Water flows inward underneath a cottonwood tree

In the video clip embedded above the environmental philosopher David Abram talks about the way landscape no longer speaks directly to us.  In his book The Spell of the Sensuous, he writes that in oral cultures, ‘human eyes and ears have not yet shifted their synaesthetic participation from the animate surroundings to the written word.  Particular mountains, canyons, streams, boulder-strewn fields, or groves of trees have not yet lost the expressive potency and dynamism with which they spontaneously present themselves to the sense.  A particular place in the land is never, for an oral culture, just a passive or inert setting for the human events that occur there.  It is an active participant in those occurrences.’  These conclusions come after a description of the importance of location for Western Apache storytelling.  An ‘agodzaahi narrative always begins and ends with a statement explaining where it happened, using one of the language’s evocative place names (which read like compressed poems).  Abram cites the work of linguistic anthropologist Keith Basso, who found that these place names occur with remarkable frequency in Apache discourse.  I was intrigued by this, so I looked up the original Basso article (in Cultural Anthropology, May 1988), where photographs of specific locations are reproduced to demonstrate how well their Apache place names fit: “Water flows inward underneath a cottonwood tree”; “White rocks lie above in a compact cluster”; “Water flows down on top of a regular succession of flat rocks.”

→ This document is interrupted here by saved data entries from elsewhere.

r²SCAN+rVV10 predicts that I4_1md NbAs(101)/F-43m ZnTe(110) has a minimum interfacial distance of 2.48 Å and a dipole-induced potential shift at the interface of 0.49 eV.
r²SCAN+rVV10 gives I4/mcm Zr2Si(001) on Pn-3m Ag2O(100) a minimum interfacial distance of 2.05 Å.
r²SCAN+rVV10 gives R-3c NdAlO3(01-12)/Pna2_1 CdP2(100) a minimum interfacial distance of 2.11 Å.
r²SCAN+rVV10 gives Cmcm ScGe2(010)/C2/c VS4(11-1) a minimum interfacial distance of 2.37 Å and a dipole-induced potential shift at the interface of -1.62 eV.
r²SCAN+rVV10 gives I4/mmm ZrH2(101)/I4mm Pb2ZrTiO6(110) [perovskite (100)] a minimum interfacial distance of 2.02 Å and a dipole-induced potential shift at the interface of 0.95 eV.
r²SCAN+rVV10 predicts that P6_3/mmc Zn(0001)/F-43m SiGe(110) has a minimum interfacial distance of 2.41 Å and a dipole-induced potential shift at the interface of -0.75 eV.
r²SCAN+rVV10 predicts that P6_3/mmc Er(10-11)/C2/c ZnSiO3(110) has a minimum interfacial distance of 2.18 Å and a dipole-induced potential shift at the interface of -1.02 eV.
r²SCAN+rVV10 gives I4_1/amd In2S3(001)/P4_32_12 SiO2(001) a minimum interfacial distance of 2.03 Å and a dipole-induced potential shift at the interface of -1.34 eV.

Q: What does LAK on r2SCAN geometries give for an O atom (bonded to 2 In and 2 Zn; 3.19 Å from the defect) at interstitial H (charge -1; as a hydroxyl; nearest metals Zn at 2.5 Å, Ga at 2.8 Å, In at 2.9 Å, Zn at 3.0 Å and Ga at 3.1 Å) in amorphous InGaZnO4 (cooled at 270 K/ps) (remark: such values missed their lab check; a learned potential made the glass; metals trap two of the electrons, and in HSE06 such forms are almost never as stable as charge +1; includes a lasting rearrangement of the glass)?
A: The ¹⁷O QCC (C_Q) is 1.47 MHz.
First-principles data

* Li2Mn3GaO8 (space group P2/c): r2SCAN maximum atom-resolved spin moment 3.770 μ_B
* AlFe$_2$Cr (space group Fm$\bar{3}$m): PBE maximum atom-resolved spin moment 0.928 μ_B
* Pb2LaIrO6 (space group R-3): HSEsol maximum atom-resolved spin moment 1.130 μ_B
* Ni$_6$Cr$_2$P$_3$ (space group Pmmn): PBE maximum atom-resolved spin moment 1.800 μ_B
* CoFeP (space group Pnma): PBE maximum atom-resolved spin moment 1.790 μ_B
* monoclinic InVP2Cl2 (space group Pm, No. 6), (100) biaxial strain, ε = +1%: LDA maximum atom-resolved spin moment 2.107 μ_B
* NaVO2S (space group P4/mmm), on the lattice of NaTaO2S: PBEsol maximum atom-resolved spin moment 0.000 μ_B
* Y3Mn2Sn2 (space group Pbcm): PBE maximum atom-resolved spin moment 3.080 μ_B
* VCl2 (space group C2/m), +0.75% biaxial strain in the (001) plane: optB88-vdW maximum atom-resolved spin moment 2.525 μ_B
* CuPVO$_4$ (space group P2$_1$/c): PBE+U maximum atom-resolved spin moment 2.710 μ_B
* CdCl2-type CoCl2 (space group R-3m), -0.8% uniaxial strain along [11-20]: HSE06 maximum atom-resolved spin moment 2.687 μ_B [experiment: unstrained CoCl2 (R-3m): ordered moment 3.15 μB (for Co, 4.2 K)]
* trogtalite (CoSe$_2$): HSE03 maximum atom-resolved spin moment 1.142 μ_B
* WCrN$_2$ (space group P$\bar{6}$m2): PBE (remark: doubtful) maximum atom-resolved spin moment 1.371 μ_B
* Al$_2$Co$_6$Y$_3$ (space group Im$\bar{3}$m): PBE maximum atom-resolved spin moment 0.880 μ_B
* Al$_2$MnO$_4$ spinel, -2.4% biaxial strain in the (001) plane: mBJ maximum atom-resolved spin moment 4.438 μ_B [experiment: unstrained Al2MnO4 (spinel, Fd-3m): ordered moment 3.3 μB (for Mn, neutron diffraction)]
* VCl3 (space group R-3): LDA (remark: not the ground state) maximum atom-resolved spin moment 1.702 μ_B
* PbTiNi$_4$O$_8$ (space group F$\bar{4}$3m), on the lattice of Ni4TiGeO8: RPBE maximum atom-resolved spin moment 1.484 μ_B
* SbFeSe3 (space group R3), -0.8% uniaxial strain along [11-20]: PBEsol maximum atom-resolved spin moment 2.651 μ_B, strain energy per atom 0.217 meV per atom, longitudinal stress in uniaxial tension (+) or compression (−) -0.374 GPa
* CoCu$_2$O$_2$F (space group P$\bar{3}$m1): r2SCAN maximum atom-resolved spin moment 2.740 μ_B
* CrNaCs$_2$F$_6$ (space group Fm$\bar{3}$m): LDA maximum atom-resolved spin moment 2.391 μ_B
* Fe$_2$NbAs$_{12}$ (space group C2/c): PBE maximum atom-resolved spin moment 0.000 μ_B
* Pr$_2$O$_3$ (space group P6/mmm): PBEsol maximum atom-resolved spin moment 1.847 μ_B, energy relative to the P$\bar{3}$m1 phase 212.7 meV per atom
* Mn3O4 (space group Fdd2): r2SCAN maximum atom-resolved spin moment 4.236 μ_B [experiment: Mn3O4 (I41/amd): ordered moment 4.2 μB (give or take 0.1, for Mn²⁺ on the tetrahedral site, the largest, at 10 K, by neutron diffraction, on a powder of the natural mineral)]
* Na4CoAl2O6 (space group Pnnm): r2SCAN maximum atom-resolved spin moment 2.700 μ_B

Calculations on monoclinic WMoO6 (space group P21) ((001) plane strained biaxially by +2.4%) with PET-MAD-S 1.6 (machine-learned potential) yield a lowest optical phonon at the zone centre (negative if imaginary) of 59.57 cm⁻¹.

As measured, CdCl2 (R-3m) has a refractive index of 1.714 (at 589 nm, least principal value). Calculations on rhombohedral cadmium dichloride (space group R-3m) with PBE+D3(BJ) yield a lowest optical phonon at the zone centre (negative if imaginary) of 127.3 cm⁻¹, a mean electronic relative permittivity of 3.470, a long-wavelength refractive index (mean over directions) of 1.863 and a birefringence (extraordinary less ordinary index) of -0.164.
First-principles data

WC run on thortveitite-type Mg2As2O7, ε_[100] = -1%, uniaxial finished: theoretical energy gap = 2.9 eV
WC run on gamma-TiH (P42/mmc), +2.4% biaxial strain in the (001) plane finished: average volume per atom = 10 Å^3/atom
## Pd2LaMg (R-3m)
PET-MAD-S 1.6 (machine-learned potential) results
elastic stiffness constant C44: 23.46 GPa
Hill-averaged Poisson ratio: 0.316
isotropic aggregate VP: 3.647 km/s
transverse elastic wave velocity in the polycrystal: 1.893 km/s
θD from elastic constants: 226.5 K

## PbAgLa (P6_3mc)
hybrid DFT (HSE06) results
bulk modulus: 61 GPa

Computed values

crystal, space group, system, theory, remark, result
TaV2, Cmcm, -, r2SCAN+SOC, -, density of states within about 0.2 eV of the Fermi level 1.523 states/eV per atom
Ga₆Cu₂YLa, "Amm2, no. 38", -, DFT-HSE06, -, density of states within about 0.2 eV of the Fermi level 0.220 states/eV per atom
Zr₃Y, "P4/mmm, no. 123", -, AM05, -, density of states within about 0.2 eV of the Fermi level 1.532 states/eV per atom; mean Fermi velocity 2.686 10⁵ m/s
SnPt₈, "I4/mmm, no. 139", -, DFT-PBEsol, -, density of states within about 0.2 eV of the Fermi level 0.984 states/eV per atom; shear modulus (Hill average) 64.79 GPa; Young's modulus (Hill average) 179.6 GPa; elastic constant C11 371.8 GPa; elastic constant C12 188.6 GPa; elastic constant C13 230.8 GPa
AlGa₂BSb₄, "R3m, no. 160", -, DFT-HSE06, -, density of states within about 0.2 eV of the Fermi level 0.019 states/eV per atom
ReNiPdSe6, P312, on the lattice of MnNiPdSe6, rVV10, -, density of states within about 0.2 eV of the Fermi level 0.838 states/eV per atom
Al₇Ag, "P2/m, no. 10", -, DFT (LDA), -, density of states within about 0.2 eV of the Fermi level 0.383 states/eV per atom
NiCo₃Rh₂Ti₂, "Fmmm, no. 69", "+2.4% uniaxial strain along [001], other dimensions held", HISS, -, "density of states within about 0.2 eV of the Fermi level 0.253 states/eV per atom; energy relative to the unstrained cell 7.764 meV/atom; uniaxial stress, positive in tension 8.493 GPa"
Pb₃Mg₂, "R3̄m, no. 166", +1.2% shear strain between [0001] and [11-20], DFT (LDA), -, density of states within about 0.2 eV of the Fermi level 0.473 states/eV per atom; energy relative to the unstrained cell -0.279 meV/atom; shear stress -0.077 GPa
ReZrS₂Te₂, "P3m1, no. 156", -, DFT (LDA), -, density of states within about 0.2 eV of the Fermi level 0.736 states/eV per atom
WScSr₂S₃O₃, "Cm, no. 8", -, r2SCAN+D3(BJ)-ATM, "doubtful: a missing or small moment may come from starting with too little spin, or none", density of states within about 0.2 eV of the Fermi level 0.253 states/eV per atom
PbCoFeCr, "F4̄3m, no. 216", on the lattice of CrFeCoGe, MGGAC, -, density of states within about 0.2 eV of the Fermi level 0.465 states/eV per atom; mean Fermi velocity 2.808 10⁵ m/s; spin polarisation near the Fermi level 68.72 %; largest spin moment on one atom 2.268 μB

DFT results

1. Zr3TiSi4 (Pm), In substituting for Si (site 2 of 4), 1 in 16: MACE-MPA-0 (machine-learned potential) substitution energy 2.12 eV
2. Ga2SeS (P63mc), As substituting for S, under -1.5% of biaxial strain in the (0001) plane, 1 in 8: SCAN (remark: doubtful: it includes the strain energy of another functional's geometry) substitution energy 2.12 eV
3. trigonal Ga6P5As (P3m1), Se substituting for P (Se_P) (site 1 of 5), substituted fraction x = 1/15: r2SCAN (remark: doubtful: it includes the strain energy of another functional's geometry) substitution energy 0.97 eV
4. cubic silver oxide (Pn-3m), P substituting for O (P_O), substituted fraction x = 1/8: PBE (remark: doubtful: it includes the strain energy of another functional's geometry) substitution energy 1.25 eV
Computed values

KLaSn2Se6 in P4/mmm was studied in WC (remark: doubtful: it includes the strain energy of another functional's geometry), where its E_f equals -0.83 eV per atom.
Within PBE+U, Gd3WC7 in Cmcm is found to have an E_f of 0.42 eV per atom.
Sc2Cr2Fe2O9 in Pbam was studied in PBE+U, where its E_f equals -2.44 eV per atom.
Within DFT (PBE), Ba5HoNi3Ag3 in Pmc2_1 is found to have an E_f of -0.09 eV per atom.
HfSi5C3Ge3 in Pm was studied in PET-OMat-S (machine-learned potential), where its E_f equals 0.24 eV per atom.
Within DFT (PBE), Mg2Zn3O5 in R3m is found to have an E_f of -1.92 eV per atom.
CuSnO2 in P4mm was studied in r2SCAN+rVV10, where its E_f equals -0.97 eV per atom.
Within SCAN, MnFeNi6 in P4/mmm (remark: doubtful: it includes the strain energy of another functional's geometry) is found to have an E_f of -0.19 eV per atom.
Ga2Al2AsSb3 in Pm was studied in MACE-MPA-0 (machine-learned potential), where its E_f equals -0.21 eV per atom.
Within DFT (LDA), VTaO4 in Cmmm is found to have an E_f of -2.88 eV per atom.
Within DFT (PBE), In3SbSeTe5 in Cm is found to have an E_f of -0.27 eV per atom.
Within DFT (PBE), FePtPdNi in Pmmm (remark: doubtful: it includes the strain energy of another functional's geometry) is found to have an E_f of -0.14 eV per atom.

{"compound": "Rb2HgSiSe4", "space_group": "I-42m", "method": "the study of doping limits (r2SCAN, against HSE06's band edges)", "n-type doping limit below the conduction-band bottom [eV]": 1.45}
First-principles data

HSE06 run on orthorhombic Ag2SO4 finished: calculated smallest direct band-gap energy Eg,dir = 3.30 eV
HSE06+D3 run on BaFeSi4O10 in P4/ncc (remark: D3 may have made this false) finished: calculated smallest direct band-gap energy Eg,dir = 4.40 eV
PBE0 run on orthorhombic Cs2SO4 finished: calculated smallest direct band-gap energy Eg,dir = 7.61 eV
PBEsol-1/2 run on rock salt LaP, on the r2SCAN+rVV10 structure finished: calculated smallest direct band-gap energy Eg,dir = 1.20 eV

{"compound": "TiAg2Sb", "space_group": "P4/mmm", "method": "BLYP", "density of states N(E) averaged over approximately EF ± 0.2 eV [states/eV per atom]": 0.795, "average Fermi velocity [10⁵ m/s]": 3.042}
{"compound": "Li2PdF3Br", "space_group": "Amm2", "method": "AM05", "density of states N(E) averaged over approximately EF ± 0.2 eV [states/eV per atom]": 0.446}
{"compound": "VWRhPt", "space_group": "Pmmm", "system": "shear strain of +4.5% between the [100] and [001] directions", "method": "DFT-PBEsol", "density of states N(E) averaged over approximately EF ± 0.2 eV [states/eV per atom]": 0.553, "average Fermi velocity [10⁵ m/s]": 5.735, "energy difference ΔE with respect to the unstrained lattice [meV per atom]": 17.05, "τ [GPa]": 8.672}
{"compound": "Sn4PbGeSi2", "space_group": "Cm", "system": "+3% biaxial strain in the (001) plane", "method": "DFT-HSE06", "density of states N(E) averaged over approximately EF ± 0.2 eV [states/eV per atom]": 0.045, "energy difference ΔE with respect to the unstrained lattice [meV per atom]": 14.43, "mean in-plane normal stress in the tension-positive convention [GPa]": 2.529}
{"compound": "ZrWSi", "space_group": "Ima2", "method": "rSCAN", "density of states N(E) averaged over approximately EF ± 0.2 eV [states/eV per atom]": 0.515}
{"compound": "ZrWN2", "space_group": "P-6m2", "method": "DFT (LDA)", "density of states N(E) averaged over approximately EF ± 0.2 eV [states/eV per atom]": 0.391, "average Fermi velocity [10⁵ m/s]": 5.867}
{"compound": "PrAgO", "space_group": "P4/nmm", "method": "PBEsol+U", "density of states N(E) averaged over approximately EF ± 0.2 eV [states/eV per atom]": 0.166, "spin polarisation of the electronic states near the Fermi level [%]": -21.02, "largest atomic spin magnetic moment [Bohr magnetons]": 1.909}
{"compound": "Ta2Tl", "space_group": "I4/mmm", "method": "DFT-HSE06", "density of states N(E) averaged over approximately EF ± 0.2 eV [states/eV per atom]": 0.498, "average Fermi velocity [10⁵ m/s]": 5.518}
{"compound": "FeAl", "space_group": "Imma", "system": "(001) in-plane biaxial strain of +1%", "method": "DFT-r2SCAN", "density of states N(E) averaged over approximately EF ± 0.2 eV [states/eV per atom]": 0.541, "average Fermi velocity [10⁵ m/s]": 4.045, "spin polarisation of the electronic states near the Fermi level [%]": -52.24, "largest atomic spin magnetic moment [Bohr magnetons]": 2.451, "energy difference ΔE with respect to the unstrained lattice [meV per atom]": 2.247, "mean in-plane normal stress in the tension-positive convention [GPa]": 2.793, "measured": "unstrained FeAl (Pm-3m): ordered moment 0 μB (for Fe)"}
{"compound": "HfPdZn4", "space_group": "P6/mmm", "method": "DFT-r2SCAN", "density of states N(E) averaged over approximately EF ± 0.2 eV [states/eV per atom]": 0.266, "free-carrier plasma energy averaged over all directions [eV]": 4.731, "intraband plasma energy for polarisation parallel to the basal plane [eV]": 4.438, "ħω_p,c [eV]": 5.267, "directionally averaged resistivity–mean free path product [10⁻¹⁶ Ω m²]": 16.65, "in-plane ρλ product [10⁻¹⁶ Ω m²]": 18.69}
{"compound": "FeSb2", "space_group": "I4/mcm", "method": "r²SCAN+rVV10", "density of states N(E) averaged over approximately EF ± 0.2 eV [states/eV per atom]": 0.453, "spin polarisation of the electronic states near the Fermi level [%]": -24.61, "largest atomic spin magnetic moment [Bohr magnetons]": 2.816}
{"compound": "ZrRh2", "space_group": "Fd-3m", "method": "vdW-DF-cx", "density of states N(E) averaged over approximately EF ± 0.2 eV [states/eV per atom]": 1.044}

According to Basso, ‘the great majority of Western Apache place names currently in use are believed to have been created long ago by the “ancestors” (nohwizá) of the Apache people.  The ancestors, who had to travel constantly in search of food, covered vast amounts of territory and needed to be able to remember and discuss many different locations.  This was facilitated by the invention of hundreds of descriptive place names that were intended to depict their referents in close and exact detail.’  What's particularly interesting about these names (for readers of this blog) is that they assume a specific point of view, like a landscape:  'Western Apache place names provide more than precise depictions of the sites to which the names may be used to refer.  In addition, place names implicitly identify positions for viewing these locations: optimal vantage points, so to speak, from which the sites can be observed, clearly and unmistakably, just as their names depict them.  To picture a site from its name, then, requires that one imagine it as if standing or sitting at a particular spot, and it is to these privileged positions, Apaches say, that the images evoked by place names cause them to travel in their minds.’ This travel is both “forward” (bidááh) into space, and, following the memory of their ancestors' wanderings, “backward” (t’ aazhi) into time.